WASHINGTON • Boeing Co and Vietnam Airlines JSC have agreed to negotiate the sale of eight more 787-10 Dreamliners and eight 777-8X aircraft, a move hailed by the United States and Vietnamese officials as a sign of strengthening trade ties between the two former enemies.
US Deputy Commerce Secretary Bruce Andrews told Reuters the aircraft sales reflected "an important dimension of a growing relationship" and said both US and Vietnamese officials were committed to further expanding trade.
"There is a huge amount of opportunity for American companies in Vietnam," Mr Andrews said on Monday before a ceremony marking the signing of a memorandum on expanding business ties and Boeing's delivery of the first 787 to Vietnam Airlines.
The event - held in the shadow of the airplane - included Mr Nguyen Phu Trong, general secretary of the Vietnamese Communist party, who is also due to meet US President Barack Obama during a landmark visit two decades after normalisation of ties between the US and Vietnam, and 200 other US and Vietnamese officials and industry executives.
Since Vietnam's devastating war with the US that ended 40 years ago, the two countries have come together so quickly over the past several years that even the architects of the reconciliation call it breathtaking.
That would be highlighted yesterday when Mr Trong, the head of Vietnam's Communist Party, the symbol of what America was fighting, visits the White House for the first time.
The geopolitics driving the countries together is China's rising power and a desire by the US and Vietnam to cultivate alliances that counterbalance it, according to officials. There has been a longstanding antipathy in Vietnam towards China, with which it fought a border war in 1979 and has clashed over territorial claims in the South China Sea.
Vietnam is pushing the US to officially recognise it as a market economy and lift its embargo on the sale of lethal weapons to the country.
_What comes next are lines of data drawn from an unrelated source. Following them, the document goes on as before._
Approximate values from a learned model (not simulated directly)

ML-HSE06 gives PrZn8Ti7F48 [P1] (remark: 4f levels left out) a predicted E_gap of 0.56 eV.
ML-HSE06 predicts that LiCoO2 [Pnma] has a predicted E_gap of 3.76 eV.
ML-HSE06 predicts that Tl2HfBr5F [Fmm2] has a predicted E_gap of 3.95 eV.
ML-HSE06 predicts that Be6Ge2SiO12 [P1] has a predicted E_gap of 6.54 eV.
ML-HSE06 predicts that SrCuScTeSe2 [Cmcm] has a predicted E_gap of 1.05 eV.
ML-HSE06 gives ZrTa4S8 [P63/mmc] a predicted E_gap of 0.00 eV.
ML-HSE06 gives NaSnPbInSe4 [P-1] a predicted E_gap of 0.73 eV.
ML-HSE06 gives NbVSiO5 [C2/c] a predicted E_gap of 1.24 eV.
ML-HSE06 predicts that BaPdN [P42/mmc] has a predicted E_gap of 0.00 eV.
ML-HSE06 gives Co3Ga5 [Pmmm] a predicted E_gap of 0.00 eV.
ML-HSE06 predicts that Zn2In4Co2SnGe2As9 [I-4] has a predicted E_gap of 0.00 eV.
ML-HSE06 gives Cs3CuCl5 [Ibam] a predicted E_gap of 2.29 eV.
ML-HSE06 predicts that Na2MgPt2O6 [C2/m] has a predicted E_gap of 3.74 eV.
ML-HSE06 predicts that KMgBiTeO6 [P-1] has a predicted E_gap of 4.07 eV.
ML-GW (G0W0 from r2SCAN) gives MnP4O12 [Pbcn] a predicted E_gap of 4.34 eV.
ML-HSE06 gives LiFeZr2F11 [C2/m] a predicted E_gap of 3.81 eV.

An agreement to lift a ban on non-lethal weapons was approved last year.
The Vietnamese are also urging the US to have a greater military presence in Asia.
Mr Andrews said negotiators for the US, Vietnam and 10 other countries were working to ensure that the high-standard Trans-Pacific Partnership (TPP) - which does not include China - opened key aerospace, manufacturing and other markets in Vietnam to US firms.
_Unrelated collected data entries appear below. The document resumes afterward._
CsCrTe2 in R3m, Cr and Cs on each other's sites, charge: 0 by ML-r²SCAN → formation energy of a close antisite pair 3.77 eV
Si4Te3 in R-3m, Si and Te on each other's sites, charge: 0 by ML-r2SCAN+rVV10 → formation energy of a close antisite pair 0.85 eV
Y2AlZnTe2Rh3 in Ibam, Y/Rh site exchange, charge: 0 by ML-r²SCAN → formation energy of a close antisite pair 3.00 eV
Sn3RuSr in Pm-3n, Sr/Sn site exchange, charge: 0 by ML-r²SCAN → formation energy of a close antisite pair 1.51 eV
TiNbNi14 in P4/mmm, Ni and Nb on each other's sites, charge: 0 by ML-r²SCAN → formation energy of a close antisite pair 0.23 eV
BeB2 in P6/mmm, B/Be site exchange, charge: 0 by ML-r²SCAN → formation energy of a close antisite pair 2.25 eV
Zn11CoSc in C2/m, Sc/Co site exchange, charge: 0 by ML-r²SCAN → formation energy of a close antisite pair 1.64 eV
SnNaP in P63mc, P/Na site exchange, charge: 0 by ML-r2SCAN+rVV10 → formation energy of a close antisite pair 3.00 eV
cuspidine-type Ga2Pr4O9, Ga/Pr site exchange, charge: 0 by ML-r²SCAN → formation energy of a close antisite pair 3.08 eV
PrNiCu in P-62m, Ni and Cu on each other's sites, charge: 0 by ML-r²SCAN → formation energy of a close antisite pair 0.25 eV
In2AuSr in Cmcm, In/Au site exchange, charge: 0 by ML-r²SCAN → formation energy of a close antisite pair 0.65 eV
Sc2TeS2 in Immm, S and Te on each other's sites, charge: 0 by ML-r²SCAN → formation energy of a close antisite pair 0.24 eV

"That's one of the great benefits that will come from TPP," he said, calling Vietnam a key partner in Washington's strong and growing relationships in the Asia region.
US Transportation Secretary Anthony Foxx said the agreement between Boeing and Vietnam Airlines was "a milestone in our efforts to deepen our ties with Vietnam through bilateral trade".
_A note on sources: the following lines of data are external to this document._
Formula, Space group, Theory, Linear pressure coefficient of Eg [meV/GPa]
ordered Zn0.75Cd0.25S, P-43m, ML-r²SCAN, 52
Ag6Cl8Sr, R-3, ML-r²SCAN, 11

Estimates, from a fitted model

# ML-estimated lattice component of the thermal conductivity [W/m·K]; ML-estimated incompressibility [gigapascals]
Cs2Se2: 0.55 13.7
rhombohedral Sb2SnO4 [No. 166]: 2.44 47.6
ErCuSb2: 2.45 75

He cited ongoing efforts to facilitate direct flights between Vietnam and the US and continued cooperation on aviation safety.
Mr John Wojick, Boeing senior vice-president for global sales and marketing, said the agreement signed on Monday still needed work, but could include eight more 787 aircraft for Vietnam, adding to the 19 already on order.
Boeing had also offered Vietnam eight 777-8X aircraft, which the company expects to unveil at the end of the decade, he said.